The host processor on the login node is Broadwell. Here is my CMake build (LAMMPS adds -xHost -qopenmp -restrict):

wget https://github.com/lammps/lammps/archive/patch_4Feb2020.tar.gz

module purge
module load intel/18.0/64/18.0.3.222
module load intel-mpi/intel/2018.3/64

cmake3 -D CMAKE_INSTALL_PREFIX=$HOME/.local -D LAMMPS_MACHINE=perseus_uintel -D ENABLE_TESTING=yes
-D BUILD_MPI=yes -D BUILD_OMP=yes -D CMAKE_CXX_COMPILER=icpc -D CMAKE_BUILD_TYPE=Release
-D CMAKE_CXX_FLAGS_RELEASE="-Ofast -axCORE-AVX512 -DNDEBUG"
-D PKG_USER-OMP=yes -D PKG_MOLECULE=yes -D PKG_RIGID=yes -D PKG_MISC=yes
-D PKG_KSPACE=yes -D FFT=MKL -D FFT_SINGLE=yes
-D PKG_USER-INTEL=yes -D INTEL_ARCH=cpu -D INTEL_LRT_MODE=threads …/cmake

make -j 10
make test
make install

Here is a different build using make:

wget https://github.com/lammps/lammps/archive/stable_3Mar2020.tar.gz
module load intel/19.1/64/19.1.1.217
module load intel-mpi/intel/2019.7/64

SHELL = /bin/sh

CC = mpicxx -std=c++11
OPTFLAGS = -xCORE-AVX512 -O3 -fp-model fast=2 -no-prec-div -qoverride-limits
-qopt-zmm-usage=high
CCFLAGS = -qopenmp -qno-offload -ansi-alias -restrict
-DLMP_INTEL_USELRT -DLMP_USE_MKL_RNG (OPTFLAGS) \ -I(MKLROOT)/include
SHFLAGS = -fPIC
DEPFLAGS = -M

LINK = mpicxx -std=c++11
LINKFLAGS = -qopenmp (OPTFLAGS) -L(MKLROOT)/lib/intel64/
LIB = -ltbbmalloc -lmkl_intel_lp64 -lmkl_sequential -lmkl_core
SIZE = size

ARCHIVE = ar
ARFLAGS = -rc
SHLIBFLAGS = -shared

Here is a sample Slurm script:

#!/bin/bash

#SBATCH --nodes=1

#SBATCH --ntasks=32

#SBATCH --mem=10G

#SBATCH --time=00:02:00

module load intel/19.1/64/19.1.1.217

module load intel-mpi/intel/2019.7/64

srun $HOME/.local/bin/lmp_cascade -sf omp -sf intel -in in.melt

Any thoughts on why the newer generation Intel processors are not performing here?

Jon

CCing Mike Brown at Intel who may have ideas or suggestions.

Steve

Hi Jon,

I haven’t seen any issues like this (assuming the core*freq ratio for the two processor SKUs is OK – within a generation there are a lot of different options with different performance).

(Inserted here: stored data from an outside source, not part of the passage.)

[GGA-PBEsol] rhombohedral In₄CuPt₂ (R3̄m, #166): mean density of states in a window of roughly ±0.2 eV centred on E_F = 0.437 states/eV per atom, polycrystalline shear modulus in the Voigt-Reuss-Hill approximation = 20.14 GPa, modulus of elasticity (Hill average) = 56.49 GPa, c11 = 107.1 GPa, c12 = 85.84 GPa, c13 = 85.15 GPa
[r2SCAN+D3(BJ)] CaThBr6 (Pmma) (remark: doubtful): CBM effective mass = 5.19 m_0
[rev-vdW-DF2] tetragonal AlFeMn (P4/nmm, #129), (100) surface plane, 7.0 Å film: mean density of states in a window of roughly ±0.2 eV centred on E_F = 0.925 states/eV per atom, DOS spin polarization near E_F = -1.12 %, max. atomic spin moment m_s = 3.142 μ_B
[HSE] cubic PdRhY₂ (Fm3̄m, #225), (110) surface plane, 7.3 Å film (remark: doubtful: it includes the strain energy of another functional's geometry): specific surface energy = 1.20 J/m2
[r²SCAN] L12 Rh₃Ta (Pm3̄m, #221), zirconium on the tantalum site (Zr_Ta), 1 in 8: substitution energy E_sub = -0.55 eV
[HSEsol+SOC] tetragonal SrB₂C₂ (P4/mbm, #127), (100) surface plane, 10.8 Å film: valence band maximum below the vacuum level = 4.40 eV
[r2SCAN+SOC] tetragonal AgPdZr (I4mm, #107), (110) surface plane, 4.9 Å film: vacuum work function = 4.10 eV
[PET-OMat-S (machine-learned potential)] tetragonal BiAu₃Sr₄ (I4/mmm, #139), silver on the gold site (Ag_Au) (site 1 of 2), 1 in 15: substitution energy E_sub = 0.85 eV
[HSE] Mo3Ag (Cmmm), (010) surface, 6.5 Å film (remark: doubtful: it includes the strain energy of another functional's geometry): specific surface energy = 2.32 J/m2
[rVV10] monoclinic ordered Y₂NiSi₁.₅Ge₀.₅ (Cm, #8): magnetic moment per atom = 0.10 μB/atom
[r²SCAN] hexagonal Mn₂Ge (P6̄2m, #189), (101̄0) surface plane, 22.3 Å film: vacuum work function = 4.16 eV
[optPBE-vdW] Ag2Te2S (P-1): mean density of states in a window of roughly ±0.4 eV centred on E_F = 0.400 states/eV per atom
[HSE] Rh5Sn (Cmmm), neutral Rh vacancy (site 1 of 3), 36-atom cell: mean density of states in a window of roughly ±0.4 eV centred on E_F = 0.808 states/eV per atom
[HSE] monoclinic Y₄CTe₂ (C2/m, #12), (001) surface plane, 14.6 Å film (remark: doubtful: it includes the strain energy of another functional's geometry): specific surface energy = 0.51 J/m2
[r2SCAN+rVV10] ZrCo4Ge6 (I-42m): mean density of states in a window of roughly ±0.4 eV centred on E_F = 0.520 states/eV per atom
[rVV10] W3VS7Se (Pm), neutral S vacancy (site 2 of 7), 24-atom cell: mean density of states in a window of roughly ±0.4 eV centred on E_F = 0.375 states/eV per atom
[GGA-PBEsol] cubic CrNaCs₂F₆ (Fm3̄m, #225), neutral chromium monovacancy (V_Cr), 40-atom cell: total spin magnetic moment of the cell = 6 μ_B, max. atomic spin moment m_s = 1.885 μ_B
[MS-B86bl] tetragonal BiInPt₅ (P4/mmm, #123), cadmium on the bismuth site (Cd_Bi), 1 in 4 (remark: doubtful: it includes the strain energy of another functional's geometry): substitution energy E_sub = 0.35 eV
[ωB97X] chalcopyrite GaCuS₂, tantalum on the gallium site (Ta_Ga), 1 in 8 (remark: doubtful: the moment doesn't fit the electron count, so bands are partly filled on this k-mesh): calculated largest energy gap near the Fermi level = 0.560 eV, calculated gap between the highest occupied and lowest unoccupied levels = 0.000 eV, total spin magnetic moment of the cell = 1.75 μ_B, max. atomic spin moment m_s = 1.175 μ_B; vs observed: undoped GaCuS2 (I-42d): band gap = 2.49 eV
[GGA-PBEsol] orthorhombic Ir₅WTi₆ (Cmmm, #65) (remark: without LO-TO splitting): ω_max(Γ) = 318 cm-1
[r²SCAN] monoclinic ordered In₀.₆Ga₀.₄As₀.₂Sb₀.₈ (Cm, #8), (010) surface plane, 8.9 Å film: average nearest-neighbor distance ⟨d_NN⟩ = 2.630 angstrom, extent of the slab's atomic coordinates along the surface normal = 7.408 angstrom, minimum nearest-neighbour distance = 2.419 angstrom
[HSE] tetragonal Sc₅Sb₄Te (I4/m, #87): mean density of states in a window of roughly ±0.2 eV centred on E_F = 0.209 states/eV per atom
[r²SCAN] orthorhombic Al₇NiTi₄ (Immm, #71), (001) surface plane, 18.0 Å film: average nearest-neighbor distance ⟨d_NN⟩ = 2.679 angstrom, extent of the slab's atomic coordinates along the surface normal = 16.02 angstrom, minimum nearest-neighbour distance = 2.643 angstrom
[r²SCAN] tetragonal Ni₂Co (I4₁/amd, #141), (001) surface plane, 15.5 Å film: magnetic moment per atom = 1.14 μB/atom
[r²SCAN] orthorhombic WBa₂O₅ (Pnma, #62), silver on the tungsten site (Ag_W), 1 in 4: unit-cell edge length a = 7.430 angstrom, lattice constant b = 5.743 angstrom, unit-cell parameter c = 11.51 angstrom, average of the 6 shortest interatomic distances from the doping site = 2.010 angstrom, relative variation of the volume per atom = 0.055 %
[r²SCAN] rhombohedral Mo₃AsP₂ (R32, #155): ρ_calc = 7.832 g/cm³, average nearest-neighbor distance ⟨d_NN⟩ = 2.471 angstrom, unit-cell edge length a = 5.675 angstrom, unit-cell parameter c = 9.685 angstrom, average nearest-neighbor distance around P (CN = 6) = 2.477 angstrom, average nearest-neighbor distance around As (CN = 6) = 2.507 angstrom
[GGA-PBEsol] triclinic MoNaO₂ (P1̄, #2), tantalum on the molybdenum site (Ta_Mo) (site 2 of 2), 1 in 8 (remark: doubtful: the cells may differ in a second way, such as a distortion that only some of them made, so their differences needn't come from the stated change): unit-cell edge length a = 5.855 angstrom, lattice constant b = 5.809 angstrom, unit-cell parameter c = 6.681 angstrom, average of the 6 shortest interatomic distances from the doping site = 2.121 angstrom, relative variation of the volume per atom = 0.869 %
[r²SCAN] K2NiF4-type NiRb₂F₄, iron on the nickel site (Fe_Ni), 1 in 4: total spin magnetic moment of the cell = 2 μ_B, max. atomic spin moment m_s = 3.502 μ_B
[HSE] hexagonal Ga₂Au₂Sb (P6₃/mmc, #194) (remark: doubtful: it includes the strain energy of another functional's geometry): enthalpy of formation = -0.14 eV/atom
[r²SCAN] orthorhombic Cu₃MgCa₂As₄ (C222, #21), silver on the copper site (Ag_Cu) (4-fold site), 1 in 9: substitution energy E_sub = -0.03 eV
[HSE06+D3(BJ)] monoclinic ordered WVS₂.₅Te₁.₅ (Pm, #6), neutral sulfur-on-tungsten antisite defect (S_W) (3-fold site), 24-atom cell: mean density of states in a window of roughly ±0.4 eV centred on E_F = 0.256 states/eV per atom
[r2SCAN+D3(BJ)] 1T-HfTe₂ (P3̄m1, #164), isolated sheet, 1 layer: enthalpy of formation = -0.89 eV/atom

For using multiple suffix strings, you might want to do “-sf hybrid intel omp” rather than the below if the intent to use both.

Comparing the timing output at the end of the log files can help. If there is big difference between the min and max timings for compute routines such as “Pair” (on a cascade lake log), there might be a CPU core affinity issue. If there is a big increase in Comm time from skylake to cascade lake, there might be issues with the MPI setup.

If you add the MANYBODY package to the build and run from USER-INTEL/TEST:

$ …/…/lmp_intel_cpu_intelmpi -in in.intel.water -log none -sf intel

You should see output to the screen verifying AVX-512 enabled build:

i definitely would suggest to check if other software is behaving as expected on the two kinds of hardware and/or check the processor frequency.
we had repeatedly issues on our local HPC cluster with newer CPU generations on CentOS 7.x due to the power management kernel module not allowing the frequency to increase beyond the minimum. it needed some tweaking of BIOS settings and using kernel command line parameters to get the behavior (powersaving when idle and maximum turbo-boost enabled performance within the allowed thermal limits).

axel.

Thanks Mike and Axel. The code is now giving the timings that one would expect on Cascade Lake versus Skylake with comparable specs. I won’t state here what was done for fear of confusing others.

Mike, thank you for your work on the package. It’s a great benefit to many.

Jon